Still, I have hope for these children, as long as knowledgeable professionals are involved. They must be aware of Parental Alienation Syndrome in which one parent (ie a fanatical cultist) brainwashes the child against a noncustodial parent. Children can be brainwashed to be convinced that the whole society is evil and against them. Whole religions brainwash their children of this, but I'm getting off the point.

All I want to say is that I hope the lawyers and doctors and social workers and ministers, and especially the father, if he's still around, will continue to take these signs seriously. I hope that they will NOT FORGET the farewell letters these children wrote, even when they say they were "only kidding." If it walks like a duck and talks like a duck and quacks like a duck, it must be a duck.

4 comments:

Anonymous said...

I agree.

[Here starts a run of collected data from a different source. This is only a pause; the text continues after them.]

Q: What does PBE+D4 give for a neutral Li interstitial in Ga2AlAs3 (P3m1) (36-atom cell, from the pure elements) (remark: doubtful: it includes the strain energy of another functional's geometry)?
A: The formation energy is 0.04 eV.

Q: What does r²SCAN give for Ti2Pd3 (Cmcm)?
A: The lattice constant a is 14.30 Å, the lattice constant b is 4.696 Å and the lattice constant c is 4.604 Å.
As measured, it has a = 14.33, b = 4.64, c = 4.61 Å (diffraction, on the paper's own axes).

Q: What does GGA-PBEsol give for a neutral copper antisite on the gallium site in 2H-CuGaO2 (32-atom cell)?
A: The mean outward shift of the defect site's first shell of neighbours is 0.034 Å and the largest shift of a host atom is 0.048 Å.

Task: estimate the PBE+D3(BJ) result for an ultrathin sheet of InSbTe3 (R3m) (3 layers) (remark: doubtful).
Answer: work function 4.47 eV

Q: What does HSEsol give for an ordered Sc0.5Al0.5N(110) slab (P4/mmm) (4.3 Å film)?
A: The calculated band gap is 2.10 eV.

Task: estimate the GGA-PBE result for the neutral niobium vacancy in TaNb2N3 (P-6m2) (24-atom cell).
Answer: density of states within about 0.4 eV of the Fermi level 0.304 states/eV per atom

Q: What does GGA-PBE give for the neutral germanium vacancy (6-fold site) in SnGeSiN4 (Cm) (28-atom cell)?
A: The mean outward shift of the defect site's first shell of neighbours is 0.096 Å and the largest shift of a host atom is 0.248 Å.

Task: estimate the GGA-PBEsol result for a SnGeSi(100) slab (Ima2) (8.2 Å film, hydrogen-capped).
Answer: electron affinity 3.61 eV

Task: estimate the LDA result for Co4HfZrGe4 (Cmmm).
Answer: density of states within about 0.4 eV of the Fermi level 0.682 states/eV per atom

Q: What does GGA-PBEsol give for a neutral As-on-Se antisite (site 1 of 2) in a sheet of As2Se3 (30-atom cell)?
A: The net spin moment of the cell is 1 μB and the largest spin moment on one atom is 0.227 μB.

Task: estimate the GGA-PBEsol result for ordered Ge0.25Si0.75 (Cm).
Answer: calculated band gap 0.42 eV

Task: estimate the LDA result for an ultrathin sheet of orthorhombic GeSe (2 layers).
Answer: calculated smallest direct gap 0.940 eV
In the lab, GeSe (Pnma) shows a smallest direct gap of 1.52 eV (nanostructure, 4 layers, diffuse reflectance).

First-principles data

tetragonal CuAlSe₂(110)/rhombohedral RbTbSe₂(101̄1) junction by r2SCAN+rVV10 with HSE06 band edges (remark: 4f levels left out) → valence-band offset (CuAlSe₂ minus RbTbSe₂) -0.276 eV, conduction-band offset (CuAlSe₂ minus RbTbSe₂) -0.505 eV
Pm-3m SrMg(110) on F-43m ZnTe(110) by r2SCAN+rVV10 with HSE06 band edges (remark: this method failed a lab check: a barrier's change between two metals on one substrate) → n-SBH 0.965 eV, p-SBH 1.07 eV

When a (10-10) slab of MgPb2S3 (space group P-3m1) (d_slab = 13.8 Å) is calculated with HISS (remark: doubtful: it includes the strain energy of another functional's geometry), the surface energy is 0.4 J/m2.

Computed values

We ran GW (G0W0@PBEsol) on B6N3AsP2 (P31m) and found that its calculated band gap Eg is 1.00 eV.
We ran LDA (VWN) on an ultrathin sheet of 1T-SnSe2 (layer count 4) and found that its calculated band gap Eg is 0.43 eV. When bulk SnSe2 (1T layered hexagonal (trigonal), P-3m1) is measured, the band gap is 1.0 eV (optical absorption).
When CsRbPdHgI6 (I-4m2, no. 119) is calculated with HSE, the calculated band gap Eg is 1.64 eV.
When a sheet of AgP2BiSe6 (R-3) (1 layer) is calculated with PBE+D3(BJ), the calculated band gap Eg is 1.48 eV. Experimentally, bulk AgP2BiSe6 (R-3) has a band gap of 1.44 eV (single crystal, optical transmission).
We ran r²SCAN on CdGaAlTe4 (C2, no. 5) and found that its calculated band gap Eg is 1.61 eV.
We ran GGA-PBEsol on the (110) surface of CrCo (P4/mmm) (8.6 Å film) (remark: doubtful) and found that its calculated band gap Eg is 0.00 eV.
We ran HSE06@PBE on an ultrathin sheet of ordered Hf0.75Zr0.25S2 (P2/m, no. 10) (1L) and found that its calculated band gap Eg is 2.13 eV.
We ran HSE06@PBE on PbFCl-type SrFCl and found that its calculated band gap Eg is 7.33 eV.
When a (0001)-oriented Na3As-type Na3Sb surface (4.7 Å thick film) is calculated with GGA-PBEsol, the calculated band gap Eg is 0.62 eV. In the lab, Na3Sb (hexagonal, Na3As type, P63/mmc) shows a band gap of 1.1 eV (n-type).
When PtAgMg (Imma, no. 74) is calculated with LAK, the calculated band gap Eg is 0.00 eV.
We ran GGA-PBEsol on MgCd2S3 (Pmn2_1, no. 31) and found that its calculated band gap Eg is 1.47 eV.
When a (110)-oriented zinc-blende AlAs surface (14.2 Å thick film) is calculated with SCAN, the calculated band gap Eg is 1.15 eV. In the lab, bulk AlAs (zinc blende, F-43m) shows a band gap of 2.2 eV (300 K).
When a (100)-oriented NiZrP2 surface (P4/nmm, no. 129) (3.6 Å thick film) is calculated with AM05, the calculated band gap Eg is 0.00 eV.
We ran GGA-PBE on a (001)-oriented Hf2Au surface (I4/mmm, no. 139) (11.7 Å thick film) and found that its calculated band gap Eg is 0.00 eV.
When an ultrathin sheet of ordered SnS1.5Se0.5 (Pmn2_1, no. 31) (1L) is calculated with HSE06@PBE, the calculated band gap Eg is 1.78 eV.
When zinc-blende ZnSe is calculated with GGA-PBE, the calculated band gap Eg is 1.50 eV. As measured, it has a band gap of 2.8 eV (0 K).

First-principles data

As measured, LiGaS2 (orthorhombic Pna21) has a band gap of 4.15 eV (single crystal, optical absorption). According to PBEsol+D3(BJ), tetragonal lithium gallium sulfide [No. 115] has a calculated direct band gap of 2.106 eV.
According to DFT (LDA), monoclinic InGaBSb3 [No. 9] has a calculated direct band gap of 0.491 eV.
At the HISS level, cubic Ba2YAuO6 [No. 225] shows a calculated direct band gap of 4.256 eV.
According to DFT-HSE06, monoclinic Cu2HgGeSTe2Se [No. 8] (using the Cu2HgSiSTe2Se cell parameters) (remark: doubtful) has a calculated direct band gap of 0.556 eV.
Experimentally, SiBiTe3 (R-3) has a band gap of 0.25 eV (infrared absorption edge). According to HSE06+D3, trigonal SiBiTe3 [No. 162] has a calculated direct band gap of 1.391 eV.
According to DFT-HSE06, rhombohedral ordered Cd0.8Mg0.2Se0.4Te0.6 [No. 160] has a calculated direct band gap of 1.145 eV.
At the HSE06+D3(BJ) level, cubic mercury(II) fluoride [No. 225] shows a calculated direct band gap of 2.859 eV.
At the QSGW level, orthorhombic yttrium scandate [No. 74] shows a calculated direct band gap of 6.542 eV.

Calculated properties

formula  symmetry  case  experiment  functional  remark  result
C6H8Cl6Cu2N4  #2  -2.4% biaxial strain in the (001) plane, other dimensions held  -  r2SCAN+D3(BJ)  not the ground state  net magnetic moment 0.08 μB/atom
CdI2-type HfSe2  -  -  -  GLLB-SC  -  hole mass (harmonic mean over directions) 0.295 m_e
MoO5Ta  #129  -  -  GGA-PBEsol  -  formation energy -2.37 eV/atom
Mn3NbTi2  #123  -2.25% uniaxial strain along [001]  -  MS-B86bl  -  reflectance at 589 nm 56.84 %; refractive index at 589 nm 5.120; extinction coefficient at 589 nm 3.162; refractive index at 193 nm 0.729; extinction coefficient at 193 nm 2.624
GaN  P42/mnm  -  GaN (wurtzite, P63mc): electron mass 0.2 m_e (at band edge)  LDA  -  mean electron effective mass 0.18 m_e
Br2Cd  -  two-dimensional crystal, +2% uniaxial strain in its plane, at right angles to a shortest lattice vector  -  LDA  -  lowest optical phonon at the zone centre (negative if imaginary) 79.27 cm⁻¹
Ti5Ga  Cmmm  on the lattice of Ti5Sn  -  HSE  -  calculated band gap 0.00 eV
FNiO3Sr2  #129  -  -  r2SCAN+rVV10  -  net magnetic moment 0.14 μB/atom
GdNiO2  #123  at 12 GPa  -  HSE  -  calculated band gap 0.00 eV
Fe2Sb3  #167  -1.5% biaxial strain in the (0001) plane  -  HSE  doubtful  volume 21.8 Å³/atom
Ir7Pd2  #189  -  -  r²SCAN  -  bulk modulus 315 GPa
GeIn2O6Pt  #146  +2.4% uniaxial strain along [0001]  -  GGA-PBEsol  -  volume 12.0 Å³/atom
AlTi6W5  #71  -  -  SevenNet-l3i5 (machine-learned potential)  -  formation energy -0.22 eV/atom
Pt8Zr  #139  -  -  GGA-PBEsol  -  volume 15.4 Å³/atom
AuCu2La  #63  -  -  optB88-vdW  doubtful: it includes the strain energy of another functional's geometry  energy relative to the Amm2 structure -4.01 meV/atom
GaNaO4Pb2  #121  -  -  GGA-PBEsol  -  density 6.866 g/cm³; mean distance to the nearest neighbour 2.075 Å; lattice constant a 5.489 Å; lattice constant c 9.169 Å; mean distance from the Pb site to its 4 nearest neighbours 2.388 Å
Calculations on Li2CsAsI6 in R-3 with MACE-MPA-0 (machine-learned potential) yield a volume of 44.2 Å³/atom.

Calculations on Al3Co2 in #139 with PBEsol+DMFT yield a largest lasting moment of a d shell in the paramagnet of 0.298 μB, a largest instantaneous moment of a d shell of 1.333 μB and a mass enhancement of the quasiparticles of 1.607.

With DFT-PBEsol, we obtain for TaNbInB in P-3m1 (on the lattice of TaNbInC) an elastic constant C33 of 327.7 GPa, an elastic constant C44 of 131.1 GPa, a Poisson's ratio (Hill average) of 0.263, a longitudinal speed of sound in a polycrystal of 5.678 km/s, a transverse speed of sound in a polycrystal of 3.219 km/s and an elastic Debye temperature of 428.5 K.

Calculations on Lu2YLa3O9 in #156 (uniaxial strain ε = +0.5% along [0001]) with MS-PBEl yield a calculated band gap of 4.07 eV.

Calculations on Ru2ScKO6 in #123 (at 3 GPa) with DFT (r2SCAN) yield a volume of 11.3 Å³/atom.

Calculations on LaZnHfAs3 in P21/m (+2.4% uniaxial strain along [001]) with DFT (r2SCAN) yield a lattice constant a of 7.962 Å, a lattice constant b of 3.963 Å, a lattice constant c of 9.144 Å, a density of 7.271 g/cm³, a mean distance to the nearest neighbour of 2.649 Å and a shortest distance from La to its first shell of neighbours of 3.011 Å.

With DFT-PBEsol, we obtain for ZrLa2CaO6 in #148 (remark: doubtful) an electron effective mass of 2.56 m_e.

With DFT-PBEsol, we obtain for Nb2P3 in Cmcm a formation energy of -0.63 eV/atom.

With DFT (r2SCAN), we obtain for AlIn3P3As in #156 ((0001)-plane biaxial strain: -2.25%, cell clamped out of plane) a calculated band gap of 1.15 eV.

Calculations on ZrSiC2 in #115 with DFT-PBEsol yield a volume of 13.1 Å³/atom.

With MACE-MPA-0 (machine-learned potential), we obtain for CsSe3Cl in #160 (remark: doubtful: it relaxed to a cell whose proportions differ from the given one's by over 8%) a lowest optical phonon at the zone centre (negative if imaginary) of -35.36 cm⁻¹.

With r2SCAN+D3(BJ), we obtain for ZrP2O6F2 in P-3m1 a formation energy of -3.01 eV/atom.

Calculations on Pd7Pb in Fm-3m with PET-OMat-S (machine-learned potential) (remark: without LO-TO splitting) yield a highest zone-center phonon of 193 cm-1.

Calculations on Pt2PdCo3 in #38 with HISS yield a calculated band gap of 0.00 eV.

Calculations on Mg3Ti4 in #139 with WC yield a density of states within about 0.2 eV of the Fermi level of 0.601 states/eV per atom.

Calculations on FePd4Pt4 in C2/m with DFT (r2SCAN) yield a magnetic moment of 0.65 μB/atom.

DFT results

DFT-r2SCAN predicts that ordered NaZn₀.₅Hg₀.₅As (P-4m2) has a ρ_calc of 5.791 g/cm^3, an average nearest-neighbor distance of 2.819 Å, an average nearest-neighbor distance around Zn (CN = 4) of 2.716 Å and an average nearest-neighbor distance around Hg (CN = 4) of 2.716 Å.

Computed values

compound & space group & system & experimental value & method & remark & result \\
\hline
(11$\bar{2}$0) hexagonal SnCu$_{3}$ surface & P6$_{3}$/mmc & - & - & r²SCAN & perhaps lowered by a distortion & surface energy γ 1.10 J/m^2 \\
NASICON-type SrTi$_{4}$P$_{6}$O$_{24}$ & - & - & - & r²SCAN+U & - & formation energy per atom -2.92 eV/atom \\
GeO2 & P2/m & - & GeO2 (rutile type, P42/mnm): bulk modulus = 265 GPa (K' fixed at 4, high-pressure X-ray diffraction) & r²SCAN & - & B$_{0}$ 204 GPa \\
chalcopyrite MgGeAs$_{2}$ & - & - & - & HSE06 & - & formation energy per atom -0.34 eV/atom \\
BaSr3In2O6Cl2 & P21 & - & - & r²SCAN & - & cell volume per atom 17.9 Å^3/atom \\
monoclinic Hf$_{2}$N$_{2}$IBr & P2$_{1}$/m & - & - & HSE06 & - & computed direct gap E$_{g}$^dir 3.07 eV \\
Nb3AlSi2Sb3 & Pmmn & (001) surface & - & r²SCAN & on (001), nearest to Sb & r2SCAN H$_{2}$(g) dissociative chemisorption barrier 1.15 eV; r2SCAN saddle-point energy for H$_{2}$ dissociation 1.15 eV; r2SCAN energy of H$_{2}$ fragments coadsorbed on neighboring sites 0.29 eV \\
hexagonal Al$_{3}$Zr$_{2}$C$_{4}$ & P6$_{3}$/mmc & - & Al3Zr2C4 (P63mc): density = 4.73 g/cm³ (ceramic) & r²SCAN & - & theoretical density 4.79 g/cm3; energy above the convex hull of competing phases -8 meV/atom; cohesive energy per atom 6.45 eV/atom; D(E$_{F}$) 0.10 per eV per atom \\
cubic Ru$_{4}$Ag$_{4}$O$_{13}$ & F$\bar{4}$3m & neutral O vacancy & - & r²SCAN & - & net magnetic moment of the vacancy supercell relative to the pristine supercell 2.01 μ_B \\
monoclinic TiHfLi$_{4}$O$_{6}$ & C2/c & neutral O vacancy & - & r²SCAN & - & net magnetic moment of the vacancy supercell relative to the pristine supercell 0.00 μ_B \\
(110) orthorhombic ZnBa$_{4}$O surface & Cmcm & - & - & r²SCAN & - & electron work function 2.30 eV \\
Ba2PdAl2Si3S12 & I4/mcm & (100) surface & - & r²SCAN & - & ionisation energy 5.57 eV \\
tetragonal Ti$_{3}$Bi$_{4}$O$_{12}$ & - & - & Ti3Bi4O12 (Fmmm): volume = 12.97 Å³/atom (diffraction) & HSE06 & - & cell volume per atom 12.4 Å^3/atom \\
(0001) hexagonal Sn$_{4}$Ta$_{3}$Hf$_{6}$C$_{6}$ surface & P6$_{3}$/mmc & - & - & r²SCAN & - & surface energy γ 0.56 J/m^2 \\
orthorhombic Co$_{10}$BaAs$_{6}$ & Pnma & - & - & r²SCAN & - & B$_{0}$ 124 GPa \\
BaLaSiN3 & Cmce & - & - & r²SCAN+rVV10 & - & cell volume per atom 15.7 Å^3/atom \\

Something has got to be done in our society ,it is endangering to the children,I think to a point of abuse and neglect.

jeff said...

Well said Kristen!

I hope you and yours are doing well.

I enjoy your blog because you often share with us how you are doing with the things with which you've been considering lately and I hope this stuff about Wierwille and cults are good for you to consider too, because I enjoy reading your perspective.

JEFF

Billy said...

Kristen gives an excellent detailed description of this case. If she were responsible for handling this case, between her experience in the Way, and as a mental health professional, I would trust her calls on how to handle things as much as anyone's.

I am not too fond of some generalizations, including specifically the use of this "If it walks like a duck.." phrase, because overuse of such a phrase (which Kristen doesn't do here) when the terminology of mass suicide comes in, lumps everything with Jim Jones and the Peoples Temple, as if each group is a clone of them. Such lumping produced the fear which led to my deprogramming years ago, an event which I do not view as favorable. This even given Kristen's account of the abuse she suffered, which i accept fully, and in fact would be willing to emphatically back up.

Ironically, I read a couple articles in my searches for information about Reyna Chicas and those with her, which illustrate other dangers of such a comparison. They referred to the group being found, and that "fears of mass suicide prove false". because they were found alive, weren't large, rich, and well organized like the P.T., and weren't flying off in isolation to some far off land like Jim Jones and his bunch did. None of these differences disprove in the least the suicide potential, given the details we know. But anyone who felt relieved after learning that this small group was found alive and well, because they are not exactly like the Peoples Temple after all, should stay on guard. In fact, I will not let up on following this case.

So, putting this in perspective, Kristen has earned the right to use whatever terminology she wants in her descriptions of what happened to her in the Way, and related topics such as she covers here. My descriptions are going to be different, if only because my times alone (and I had a couple) with V.P. Wierwille while I was in the 8th corps were, well, less eventful(among other things, I'm male), though as I mentioned in an earlier post, I did get a very minor taste of the Way Corps sexual attitude from a couple of others. I'm simply admitting I have my own bugs (called trigger words I guess) like most people. That's why Kristen's "telling her story as she lived it" description in "Losing the Way" was right for me.

Wondering what comes next said...

Thanks Kirsten,
It takes a long time and a lot of love and understanding to heal the wounds that kids receive in cults. At that time in their lives when they are looking for meaning in the world around them and their place in it, they are fed a distorted reality at their most receptive and impressionable time in their lives.
As adults, many of us have a point of reference, from the time before we joined our respective cults, to which we can look to restore our outlook on life and our sense of who we are and what we want for the rest of our lives....for our kids born into the cults we belonged to this point of reference simply does not exist.
Its a tough road for kids born into spiritually abusive, hyper authoritarian situations who now struggle to come to terms with real life.